The Foxes are making far fewer passes, interceptions, clearances or blocks, and are only creating half as many chances as they were in their title-winning campaign.
However, they have been far more effective – with 53% of shots being on target, and upping their set piece goals/game to a high of 0.67, meaning they’ve managed to net 1.67 per match.
They’ve also cut out the defensive errors that have plagued this Premier League season, making just 0.17 mistakes at the back each match, compared to 0.28.
This suggests an issue of concentration, with the motivation of excelling in Europe appearing to be focusing Leicester players’ minds – a motivation that might be difficult to find in the Premier League after the miracle of last season.
Leicester’s title-winning blueprint was unprecedented, as they were near the bottom of the table across a number of categories that champions would normally dominate in.
As this table shows, Ranieri has kept with the same game-plan.
Just as last year, the Foxes are continuing to rank low across all 20 Premier League teams for possession, successful passes/game and pass accuracy – but unlike last year, their counter-attacking game isn’t yielding results.
Interestingly, they’ve fallen from 1st to 13th in the league for interceptions/game (a hangover from the loss of Kante), but have also slipped from 2nd to 18th for set piece goals – showing how other sides have got to grips with a key part of the Foxes’ gameplan.
While Ranieri’s failure to adapt or motivate the dressing room could be to blame, much of the responsibility for Leicester’s woes this year must lie with the players. Nobody has covered themselves in glory this year, but the spine of last year’s side have all underperformed.
Jamie Vardy has struggled badly to find the net this year, with just five Premier League goals so far this season, compared to 19 last time around.
His low ratings for shots, shot accuracy and take ons suggest a player low on confidence – as well as a team starving him of chances.
Vardy’s chief creator, Riyad Mahrez, has been well below-par this year too. He’s only averaging a total of 0.25 goals and assists per game this year, compared to 0.83 last season.
Those same stats in the Champions League, however, total 1.11 per match – which shows the Algerian has been able to turn it on in Europe’s premier competition.
Mahrez is also performing 37% fewer take-ons in the league this season, and is suffering 24% fewer fouls. Leicester were awarded 13 penalties last year, with Mahrez’s quick feet around the box helping get his side some crucial spot-kicks – something that’s been lacking this time.
Defensively, the Foxes have been far leakier in 2016/17. When looking at keeper Kasper Schmeichel’s form this year, he’s actually making more saves/game than last season but conceding far more goals – which indicates a defence giving up plenty more opportunities to the opposition.

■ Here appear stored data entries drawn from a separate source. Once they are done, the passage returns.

* Zr2MoSi6 [C222, orthorhombic], neutral silicon vacancy (next to 3 Mo, 5 Si and 2 Zr), 36-atom cell, from the pure elements: PET-MAD-S 1.6 (machine-learned potential) formation enthalpy 1.35 eV
* Ba3LaSn2O9 [P-3m1], Al substituting for Sn, 1 in 4: r²SCAN ΔE_sub -1.08 eV
* TiTaNb2N4 [P4mm, tetragonal], neutral titanium vacancy, 32-atom cell, from the pure elements: PET-MAD-S 1.6 (machine-learned potential) formation enthalpy 2.04 eV
* ordered Ba0.25Ca0.75MgPH [I4mm, tetragonal]: vdW-DF3-opt2 (remark: doubtful: it includes the strain energy of another functional's geometry) ΔHf -0.83 eV/atom
* MoRuRhCo [Pmm2, orthorhombic]: PET-OMat-S (machine-learned potential) mixing energy relative to MoRu2Co and MoRh2Co in the Pmm2 structure -7.389 meV atom⁻¹
* AuGa5Te8 [P-42m, tetragonal], neutral antisite gallium on the tellurium sublattice (next to 1 Au and 2 Ga), 28-atom cell, from the pure elements: r²SCAN formation enthalpy 1.41 eV
* MoSi3C4 [Fmm2, orthorhombic]: GAM average DOS within approximately ±0.4 eV of the Fermi level 0.140 states/eV per atom, spin polarisation near the Fermi level 82.54 %, max. atomic spin moment ms 1.640 μ_B
* CaBe2Ge2-type TbIr2Si2, (100) surface plane, 6.1 Å film: HSE average DOS within approximately ±0.2 eV of the Fermi level 0.293 states/eV per atom, spin polarisation near the Fermi level 16.68 %, max. atomic spin moment ms 5.969 μ_B
* CsCaHF2 [P4/mmm, tetragonal]: r²SCAN C44 23.02 GPa, isotropic Poisson ratio (VRH) 0.234, longitudinal sound velocity vl (polycrystalline) 4.584 km s⁻¹, transverse acoustic velocity vT in polycrystalline form 2.703 km s⁻¹, Debye temperature from elastic constants 336.2 K
* Nb3VO10 [P1, triclinic]: r²SCAN cell volume per atom 11.6 Å3/atom
* CuNb2O6, (100) thin film, about 11 Å thick (on the ordered crystal's own axes), with Se for the outermost O: r²SCAN magnetization M 0.03 μB per atom
* LaYSbTe [R3m, rhombohedral], bismuth incorporated on the antimony sublattice, 1 in 7: r²SCAN ΔE_sub 0.60 eV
Simulation summary

When L10 PtZn [P4/mmm] ((101) top surface, current in that plane and perpendicular to [010], single crystal with fully diffuse surfaces) is calculated with r2SCAN + a Boltzmann size-effect model (remark: not checked against measurements; its bulk resistivity comes from a calculation that missed its lab check), the square-wire resistivity at 295 K (5 nm wide) is 23.4 μΩ cm, the square-wire resistivity at 295 K (10 nm wide) is 13.2 μΩ cm and the square-wire resistivity at 295 K (20 nm wide) is 7.96 μΩ cm. We ran DFT (PBEsol) on a rocksalt SrO/BaO (110) superlattice (cation planes per layer: 1 and 1 alternating, stress: 0, space group: P4mm, axes: pseudocubic, a ≤ b) (remark: the same calculation in PBEsol on the r2SCAN+rVV10 structure missed its lab check) and found that its optical permittivity along a is 4.13, its optical permittivity along b is 4.13 and its optical permittivity along c is 4.10. When the reaction Ni(iPr-dad)2(g) + 2 SiH4(g) → NiSi2(s) + 4 CH3C(CH2)NH2(g) + 2 C2H4(g) + 2 H2(g) (iPr-dad: 1,4-diisopropyl-1,4-diazabutadiene) is calculated with ωB97M-V with measured sublimation enthalpies and rev-vdW-DF2's formation energy of the solid (remark: this method missed its lab check), the reaction enthalpy at 298 K is -0.28 eV. When the reaction Si-H* + B2H6 → Si-B2H5* + H2 on dimerized Si(100)-(2×1) surface saturated with one H atom per dimer atom (at a gas pressure of 10 Pa, in a 1.18 nm² simulation cell) is calculated with transition-state theory on HSE06-D3(BJ)//r2SCAN+rVV10 (remark: r2SCAN+rVV10 missed its lab check on sticking probabilities; a lower path may exist; other bonds change too), the Arrhenius activation energy of the reaction from the adsorbed state (250 °C) is 1.35 eV, the log10 of the rate constant of the reaction from the adsorbed state in s⁻¹ (250 °C) is -0.5, the log10 of the reverse rate constant in s⁻¹ (250 °C) is 11.9 and the log10 of the reaction probability per collision (250 °C) is -13.4. We ran RPBE on an N dangling bond (backed by three Ga) near the interface of SiO2 on the polar faces of Al0.25Ga0.75N (1.0 Å into the Al0.25Ga0.75N from interface 2, the N face, (000-1), of Al0.25Ga0.75N against SiO2, total charge 0, reaction: N• + H2 → N-H + H) (remark: one path at one site in one model; not checked against measurements) and found that its energy of the initial state relative to the neutral dangling bond alone and H2 in the gas is 1.08 eV, its energy of the transition state relative to the neutral dangling bond alone and H2 in the gas is 1.36 eV, its energy of the final state relative to the neutral dangling bond alone and H2 in the gas is 0.67 eV and its reaction energy from separated reactants to separated products is 0.24 eV. We ran r2SCAN+rVV10 on the band of the O-H stretch of weakly hydrogen-bonded OH bonded to Si (2 modes per cell) on amorphous SiO2 bearing 2.1 O-bound trimethylsilyl (TMS) groups and 2.1 OH per square nanometer (1.5 nm² supercell) (remark: such values missed their lab check in r2SCAN+rVV10; one small patch, and a learned potential made the glass) and found that its harmonic wavenumber of the band's lowest mode is 3719 cm-1, its harmonic wavenumber of the band's highest mode is 3734 cm-1, its harmonic wavenumber (as seen by a field normal to the surface) is 3720 cm-1 and its harmonic wavenumber (as seen by a field parallel to the surface) is 3729 cm-1. When an O atom (bonded to 1 In and 2 Ga at 1.82 to 2.23 Å) in amorphous InGaZnO4 of low density (4.75 g/cm³) (defect-free, quenched sample 8) is calculated with LAK on r2SCAN geometries (remark: such values missed their lab check; a learned potential made the glass), the quadrupole coupling C_Q of ¹⁷O is 4.75 MHz. When the reaction O-H* + Hf(NMe2)4 → O-Hf(NMe2)3* + HNMe2 (Hf(NMe2)4 = tetrakis(dimethylamido)hafnium) at a full inhibitor layer of acetic acid (bound by AcOH + OH* → C2H3O2* + H2O; 4.1 per nm²), less one molecule per cell, on a-TiO2 with a surface OH coverage of 4.1 per nm² (1.46 nm² surface unit cell) is calculated with rev-vdW-DF2//r2SCAN+rVV10 (remark: not checked against measurements; from a constrained structure, not a true saddle; one patch of a glass that a learned potential made), the transition-state energy (relative to the separated reactants) is -1.08 eV and the shift of the transition-state energy by the inhibitor (inhibited less uninhibited surface, each at its best site) is 0.69 eV. When the reaction SiICH2CHCH2* → CH2CHCH2* + SiI* on Si-terminated MnP-type RhSi(011) (axes b < a < c) is calculated with RPBE//rev-vdW-DF2 (remark: not checked against measurements), the reaction energy (each species adsorbed separately) is -0.07 eV. We ran ωB97M-V with measured sublimation enthalpies and rev-vdW-DF2's formation energy of the solid on the reaction MoCl4(g) + Si3H8(g) → MoSi2(s) + SiCl4(g) + 4 H2(g) (remark: this method missed its lab check) and found that its reaction enthalpy at 298 K is -5.83 eV. We ran HSE06 on r2SCAN+rVV10 geometries on substitutional nitrogen at the O site in the 180° polarization domain wall lying on (100) in Pca2_1 HfO2 (tetragonal order retained and polar layers in registry across the DW, defect charge -1, site (0.25, 0.25, 0.25) of the nonpolar reference cell, O site coordination 4, 1 defect/51 Å² of DW) (remark: not checked against measurements; uncorrected for its images' field, which can attract the wall) and found that its size of its energy difference between the two domains is 0.005 eV. When the aqueous oxidation of the Si-Ge bond of Si(GeH3)(OH)2-GeH3 (a cluster model of SiGe) by peracetic acid (3 further explicit waters, etchant at 1 mol/L, multistep oxidation) is calculated with LC-ωPBE-D3(BJ)/SMD//B3LYP-D4 (remark: this method missed its lab check; the change with temperature is unreliable; ωB97M-V's barriers for Ge and SiGe are far above those from measured etch rates), the log10 of the Eyring rate per bond in s⁻¹ (80 °C, 1 mol/L of etchant) is -1.5. When the (V_O–H_i) defect complex in wurtzite zinc oxide [P6_3mc, no. 186] (μ_tot(q = +2) = 1 μB, μ_tot(q = +1) = 0 μB, q = +1 in a metastable atomic configuration) is calculated with HSE06 hybrid DFT (remark: one charge is never the lowest (negative U); the pair isn't bound at some charges; such energies were too low in their lab check), the vertical emission energy if radiative (electron capture at charge +2) is 0.58 eV and the vertical photoionization energy (hole release from charge +2) is 1.97 eV. We ran ωB97M-V/C-PCM//B3LYP-D4 on the Si-Si oxidation step for Si in HCl/H2O2/H2O solution (cluster model: Si(SiH3)(OH)2-SiH3) (stepwise oxidation mechanism, with 3 additional explicit waters, etchant as a preformed complex at 1 M) (remark: this method missed its lab check; in ωB97M-V/SMD it lies below a neighboring minimum, so is no barrier from that side) and found that its Gibbs energy of the first transition state relative to the separated reactants (Si-O forms and H transfer, 25 °C) is 50.0 kJ/mol. We ran scalar-relativistic MP2 on an isolated system of one neutral boron atom and one neutral iridium atom (different orbitals for different spins, lowest state found) (remark: unlike r2SCAN's) and found that its net number of unpaired spins (1.5 Å apart) is 0.00. When w-Zn0.67Mg0.33O with 2.08% Sn and 2.08% compensating vacancies on the cation sublattice (stress-free, Zn30Mg16SnO48 SQS supercell, one configuration) is calculated with r2SCAN+rVV10 (remark: not checked against measurements), the static permittivity perpendicular to c (at fixed strain) is 7.40 and the static permittivity along c (at fixed strain) is 9.96.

crystal	symmetry	functional	hole effective mass m$_h$* harmonically averaged over directions [mₑ]
ordered Hf$_{0.25}$Zr$_{0.25}$Ti$_{0.5}$O$_2$	Pm	DFT-PBE	1.840
Al$_2$BiLaO$_6$	I$\bar{4}$2m	DFT-PBE	1.259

{"formula": "MgLa3Al2", "sg": "No. 123", "case": "substitutional Ni impurity at the Al site (Ni_Al), on 1 of 8 sublattice sites", "xc": "DFT (LDA)", "remark": "doubtful: it includes the strain energy of another functional's geometry", "ΔE_sub [eV]": 0.37}
{"formula": "tetragonal YSi2", "case": "substitutional Rh impurity at the Si site (Rh_Si), on 1 of 20 sublattice sites", "xc": "DFT-HSE06", "ΔE_sub [eV]": -3.53}
{"formula": "α′-Ga2S3", "sg": "No. 9", "case": "substitutional Sb impurity at the Ga site (Sb_Ga) (site 1 of 2), on 1 of 24 sublattice sites", "xc": "GAM", "remark": "doubtful: it includes the strain energy of another functional's geometry", "ΔE_sub [eV]": 2.00}
{"formula": "Cu3BiS4", "sg": "No. 31", "case": "substitutional Sn impurity at the Bi site (Sn_Bi), on 1 of 4 sublattice sites", "xc": "PET-MAD-S 1.6 (machine-learned potential)", "ΔE_sub [eV]": -1.11}
{"formula": "InGaAlSb3", "sg": "No. 156", "case": "substitutional Ge impurity at the In site (Ge_In) (site 1 of 2), on 1 of 6 sublattice sites", "xc": "DFT-r2SCAN", "remark": "doubtful", "ΔE_sub [eV]": 1.06}
{"formula": "sinoite (Si2N2O)", "case": "substitutional Ir impurity at the Si site (Ir_Si), on 1 of 24 sublattice sites", "xc": "DFT-r2SCAN", "remark": "doubtful: the cell isn't fully relaxed", "ΔE_sub [eV]": 8.50}
{"formula": "YAgS2", "sg": "No. 156", "case": "substitutional Zn impurity at the Ag site (Zn_Ag), on 1 of 9 sublattice sites", "xc": "DFT-PBEsol", "ΔE_sub [eV]": 0.49}
{"formula": "ZrMn6Sn6", "sg": "No. 191", "case": "substitutional Cd impurity at the Sn site (Cd_Sn) (site 2 of 3), on 1 of 18 sublattice sites", "xc": "MACE-MPA-0 (machine-learned potential)", "ΔE_sub [eV]": 0.74}
{"formula": "gamma-GaSe", "sg": "R3m", "case": "Cr substituting for Ga (site 1 of 2), 1 in 14", "xc": "mBEEF", "remark": "doubtful: it includes the strain energy of another functional's geometry", "ΔE_sub [eV]": 1.57}
{"formula": "In2Ga2BAs5", "sg": "No. 8", "case": "substitutional Te impurity at the As site (Te_As) (site 2 of 5), on 1 of 15 sublattice sites", "xc": "r2SCAN+D3(BJ)+SOC", "remark": "doubtful: it includes the strain energy of another functional's geometry", "ΔE_sub [eV]": 1.06}
{"formula": "ZrNb2N3", "sg": "No. 187", "case": "substitutional C impurity at the N site (C_N) (site 1 of 3), on 1 of 24 sublattice sites", "xc": "DFT-r2SCAN", "ΔE_sub [eV]": 1.48}
{"formula": "Bi4Si3O12", "sg": "I-43d", "case": "Mg substituting for Bi, 1 in 8", "xc": "MACE-MPA-0 (machine-learned potential)", "ΔE_sub [eV]": -0.93}
{"formula": "Hf5Ge3", "sg": "P63/mcm", "case": "W substituting for Hf (8-fold site), 1 in 20", "xc": "DFT-r2SCAN", "ΔE_sub [eV]": 1.07}
{"formula": "rhombohedral GeTe", "case": "substitutional Nb impurity at the Ge site (Nb_Ge), on 1 of 27 sublattice sites", "xc": "DFT-PBEsol", "ΔE_sub [eV]": 1.04}
{"formula": "B1 ScSe", "case": "substitutional Zn impurity at the Sc site (Zn_Sc), on 1 of 16 sublattice sites", "xc": "MACE-MPA-0 (machine-learned potential)", "ΔE_sub [eV]": 2.29}
{"formula": "Sc4Sb3Se", "sg": "No. 25", "case": "substitutional S impurity at the Se site (S_Se), on 1 of 4 sublattice sites", "xc": "rMS-RPBEl", "remark": "doubtful: it includes the strain energy of another functional's geometry", "ΔE_sub [eV]": -0.03}
{"formula": "L12 TiIr3", "sg": "Pm-3m", "case": "As substituting for Ir, 1 in 24", "xc": "DFT-r2SCAN", "ΔE_sub [eV]": 0.30}
{"formula": "Rh3Ni2CuAl6", "sg": "No. 12", "case": "substitutional Ru impurity at the Rh site (Ru_Rh) (site 1 of 2), on 1 of 9 sublattice sites", "xc": "DFT-r2SCAN", "ΔE_sub [eV]": 0.47}
{"formula": "Ba3Mg2Zn", "sg": "P4/mmm", "case": "Ga substituting for Zn, 1 in 4", "xc": "rev-vdW-DF2", "remark": "doubtful: it includes the strain energy of another functional's geometry", "ΔE_sub [eV]": -0.42}
{"formula": "SrTl2SnCl6", "sg": "No. 146", "case": "substitutional Br impurity at the Cl site (Br_Cl) (site 2 of 2), on 1 of 18 sublattice sites", "xc": "r2SCAN+rVV10", "remark": "doubtful: it relaxed to a cell whose proportions differ from the given one's by over 8%", "ΔE_sub [eV]": 0.30}
{"formula": "Fr5AuBr4", "sg": "No. 69", "case": "substitutional S impurity at the Br site (S_Br) (site 2 of 2), on 1 of 12 sublattice sites", "xc": "DFT-r2SCAN", "ΔE_sub [eV]": 3.08}
{"formula": "TiTaAlC", "sg": "No. 187", "case": "substitutional vanadium impurity at the Ti site, on 1 of 8 sublattice sites", "xc": "DFT-r2SCAN", "ΔE_sub [eV]": 0.71}
{"formula": "MoAl5", "sg": "No. 167", "case": "substitutional Bi impurity at the Mo site (Bi_Mo), on 1 of 8 sublattice sites", "xc": "DFT-PBEsol", "ΔE_sub [eV]": 4.75}
{"formula": "Zr3NiCu2Al3", "sg": "No. 157", "case": "substitutional Fe impurity at the Cu site (Fe_Cu), on 1 of 6 sublattice sites", "xc": "DFT (LDA)", "remark": "doubtful: it includes the strain energy of another functional's geometry", "ΔE_sub [eV]": -0.25}
{"formula": "In2AlN3", "sg": "No. 156", "case": "substitutional C impurity at the N site (C_N) (site 2 of 6), on 1 of 18 sublattice sites", "xc": "DFT-r2SCAN", "ΔE_sub [eV]": 3.21}
{"formula": "Ba3Ge2Si2", "sg": "Immm", "case": "Al substituting for Si, 1 in 10", "xc": "DFT-PBEsol", "ΔE_sub [eV]": 0.03}
{"formula": "CuAlSTe", "sg": "No. 9", "case": "substitutional I impurity at the Te site (I_Te), on 1 of 10 sublattice sites", "xc": "DFT-PBEsol", "ΔE_sub [eV]": 1.35}
{"formula": "InFeF3", "sg": "Pm-3m", "case": "Hg substituting for In, 1 in 8", "xc": "r2SCAN-L", "remark": "doubtful: it includes the strain energy of another functional's geometry", "ΔE_sub [eV]": -0.13}
{"formula": "Pt5SnSb", "sg": "No. 123", "case": "substitutional Si impurity at the Sb site (Si_Sb), on 1 of 4 sublattice sites", "xc": "PET-OMat-S (machine-learned potential)", "ΔE_sub [eV]": -0.88}
{"formula": "Ti3Ni4", "sg": "No. 148", "case": "substitutional Pb impurity at the Ti site (Pb_Ti), on 1 of 12 sublattice sites", "xc": "r2SCAN+SOC", "remark": "doubtful: it includes the strain energy of another functional's geometry", "ΔE_sub [eV]": 1.29}
{"formula": "Cd4Al6O12Te", "sg": "No. 217", "case": "substitutional Hg impurity at the Al site (Hg_Al), on 1 of 12 sublattice sites", "xc": "DFT-r2SCAN", "ΔE_sub [eV]": 9.82}
{"formula": "CoSn2", "sg": "No. 140", "case": "substitutional Bi impurity at the Co site (Bi_Co), on 1 of 8 sublattice sites", "xc": "DFT-r2SCAN", "ΔE_sub [eV]": 2.97}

DFT results

GaLiSTe (space group I2<sub>1</sub>2<sub>1</sub>2<sub>1</sub>); PET-OMAD-S (machine-learned potential); B<sub>0</sub>: 35 GPa
PdKCsO<sub>2</sub> (space group C2/m); TASK (remark: doubtful); harmonic mean of the directional hole effective masses: 1.891 m₀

DFT results

alpha-cadmium sulfate / DFT-PBE / enthalpy of formation: -1.34 eV atom⁻¹ [experimental value: formation enthalpy = -933.5 kJ/mol (298 K)]
rock salt europium selenide / r2SCAN0 / isotropic modulus of rigidity: 32.2 GPa / effective isotropic Young modulus Y: 78.5 GPa / isotropic Poisson's ratio: 0.219 / elastic constant C<sub>11</sub>: 112 GPa / elastic constant C<sub>12</sub>: 13.5 GPa / elastic constant C<sub>13</sub>: 13.5 GPa [experimental value: C11 = 116 GPa (cubic, 77 K), C12 = 12 GPa (cubic, 77 K)]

Calculated properties

| crystal | system | theory | remark | result |
|---|---|---|---|---|
| single Ta adatom on the Si-terminated (10-11) surface of C40-TaSi<sub>2</sub> | lowest-energy surface reconstruction found within the (1×1) cell | r2SCAN | this method missed its lab check on pure metals' adatoms; its lowest form is Ta on Si's site plus Si adatom; a lower path may exist | saddle-point energy relative to the unreconstructed defect (across [010]) 1.60 eV |
| amorphous HfO2 with 6.7 OH per nm² | inhibitor layer of 2,2,6,6-tetramethyl-3,5-heptanedione (enol) (bound by Hthd + OH* → C11H19O2* + H2O), 1.19 nm² cell | ωB97M-V//r2SCAN+rVV10 | r2SCAN+rVV10 missed its lab check on layers' densities and losses; one patch of a glass that a learned potential made | saturation coverage (until sites run out or further molecules gain over 1.1 eV less than the first) 1.7 molecules per nm² |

Simulation summary

When Zr3Cd2B4 (P-3m1) is calculated with r²SCAN, the theoretical band gap is 0.00 eV.
When Ta3InN6 (Amm2) (treated as non-magnetic) is calculated with r²SCAN, the theoretical band gap is 0.35 eV.
When ZnGaSi2P4 (P21/m) is calculated with r²SCAN+rVV10, the theoretical band gap is 0.00 eV.
We ran HSE on LiCoPO4 (lithium cobalt phosphate) (Cc) and found that its theoretical band gap is 5.27 eV. In experiments on LiCoPO4 (Pnma), the optical gap is 4.6 eV (powder, main absorption edge in diffuse reflectance).
We ran HSE on RuPdYO5 (P21/c) and found that its theoretical band gap is 1.64 eV.
When Li3YCo2Zr2N6 (Cm) is calculated with HSE, the theoretical band gap is 1.72 eV.
When IrTaO5 (Pmma) is calculated with r²SCAN+rVV10, the theoretical band gap is 0.00 eV.
We ran HSE on CuNbO3 (C2/m) and found that its theoretical band gap is 2.24 eV. As measured, it has a band gap of 2.0 eV.
We ran HSE on Fe6Ca5O14 (R-3) and found that its theoretical band gap is 3.44 eV.
When TaAuSe (P4/nmm) is calculated with r²SCAN+rVV10, the theoretical band gap is 0.00 eV.
We ran GW (G0W0 from HSE06) on ordered CdTe0.875Se0.125 (F-43m) and found that its theoretical band gap is 1.76 eV.
We ran r²SCAN on GeSi2O2 (P42/mnm) and found that its theoretical band gap is 1.76 eV.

Instead, the form of Wes Morgan may be the most concerning.
The Leicester captain, who was so solid last year, has been a shadow of himself.
He’s making 42% less tackles, 15% fewer blocks and is down to 53% duels won in the Premier League this campaign.
However, Schmeichel and Morgan’s form in the Champions League might give some optimism before their testing tie against Spanish side Sevilla.
Schmeichel didn’t concede a goal in any of his group stage appearances, with Morgan also improving his stats to nearer where they were last year.
Added to Mahrez’s Champions League improved figures for goals, shot accuracy and pass completion, and Foxes fans will be hoping their players can return to form on the biggest stage.
With Ranieri under huge pressure, and the relegation zone in full view, Champions League success would be the strangest turn yet in the unusual tale of Leicester City.